You point your phone at a pear. Not only do you snap its image, but a spectral scan also reveals whether it’s unripe or perfectly sweet. That same tech could flag a suspicious mole before your doctor does, or help survey billions of stars in a galaxy.
A device that does this with previously unmatched speed and accuracy may soon be on the horizon thanks to a new Tsinghua University developed spectrometer that was described in Nature in October 20251. The spectrometer, dubbed RAFAEL, is a small sensor chip able to capture rich light or other electromagnetic radiation details with a wavelength resolution of 0.5 angstroms and high sensitivity.
To give you an idea of what that means: the smallest wavelength details RAFAEL can detect are 0.5 angstroms, which are 1.6 million times smaller than a hair’s thickness. That means the device can detect incredibly subtle differences in colors of light or energy, potentially helping identify early signs of skin issues, chemical compositions, and material defects invisible to the naked eye.
Importantly, it’s a chip-based solution that’s small, integrates with microelectronics, and can potentially be mass produced.
Smaller solutions
Spectrometers that capture this level of detail today are usually bulky, expensive lab instruments that measure up to one meter across, with slow response times.
In contrast, the current spectrometer chip was designed by computational imaging specialist, Lu Fang, and her team at Tsinghua, to offer high performance in devices as small as a smartphone.

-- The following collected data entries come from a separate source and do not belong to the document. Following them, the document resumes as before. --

Calculated properties

formula & symmetry & functional & index of refraction at 589 nm for light polarized 26° from the c-axis & refractive index at 589 nm for light polarized at 53° to a & b-axis refractive index at 589 nm \\
\hline
Cd3(C4O4)2(OH)2 & C2/m & r2SCAN+rVV10 shifted to the HSE06 gap & 1.62 & 2.12 & 2.13 \\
Simulation summary

Q: What does hybrid DFT (HSE06) give for the (100) surface of Cs2OsCl5Br (space group I4mm) (14.6 Å film)?
A: The ionization energy is 6.24 eV.

Q: What does DFT (LDA) give for indium gallium aluminum arsenide (In$_{3}$GaAl$_{8}$As$_{12}$) (space group Cm) (remark: doubtful: it includes the strain energy of another functional's geometry)?
A: The ΔE$_{f}$ is -0.38 eV atom⁻¹.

The chips have no moving parts and are based on a conventional CMOS (complementary metal-oxide-semiconductor) image sensor chips — semiconductor devices that convert light into digital images, commonly found in cameras.
CMOS chips are interfaced with a structure above: a thin film of electro-optical lithium niobate, sandwiched between two reflectors and a set of electrodes.

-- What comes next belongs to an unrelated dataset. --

With N12, we obtain for a neutral Ni vacancy in VMnIrNi in Pmmm (32-atom cell) (remark: doubtful) a density of states within about 0.4 eV of the Fermi level of 1.006 states/eV per atom, a spin polarisation near the Fermi level of -14.32 %, a net spin moment of the cell of 15.38 μB and a largest spin moment on one atom of 2.519 μB.

With DFT (r2SCAN), we obtain for a neutral Si vacancy (V_{Si}) in YbPd2Si2 in I4/mmm (calculated in a cell of 25 atoms) a density of states within about 0.4 eV of the Fermi level of 0.478 states/eV per atom.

Mounted above the sensor, this lithium niobate layer acts like a smart filter. When voltage is applied, it modulates the spectral transmission profile, assigning different weights to different wavelengths that are integrated at the sensor.
It can do this differently across its surface, capturing the full spectrum of the scene beneath up to 88 times per second. The result is a camera that dynamically adjusts its sensitivity in real time.
Early prototypes already capture a wide range of light, from visible colors to near-infrared, using standard camera chips with 4 to 12 megapixels. Now, the team is developing a version that goes further: detecting light from 300 to 1700 nanometers, covering ultraviolet, visible, and deep infrared light.
With this broader range, RAFAEL could help identify substances, detect hidden features, or spot health and environmental changes by analyzing how light behaves.
Caption: Computational imaging specialist Lu Fang (middle) and her team at Tsinghua have developed an alternative to the expensive lab spectrometers that measure up to one meter across. Credit: Tsinghua University
Star turn
RAFAEL devices can be populated with millions, or tens of millions, of ultra-high precision spectrometers operating in parallel, explains Fang. “That brings you laboratory-grade spectroscopy into a chip.”
Astronomers worldwide have already expressed interest in the technology for star surveys and the hunt for exoplanets and dark matter. RAFAEL is expected to be trialed by several large telescope centers soon.
“RAFAEL can record the full spectra from nearly 10,000 stars per second,” Fang says. “For a Milky Way survey of nearly 200 billion stars, existing technology would take thousands of years. RAFAEL could cut that to a decade or less.”
Reference
1. Yao, Z., Liu, S., Wang, Y. et al. Integrated lithium niobate photonics for sub-ångström snapshot spectroscopy Nature 646, 567–575 (2025).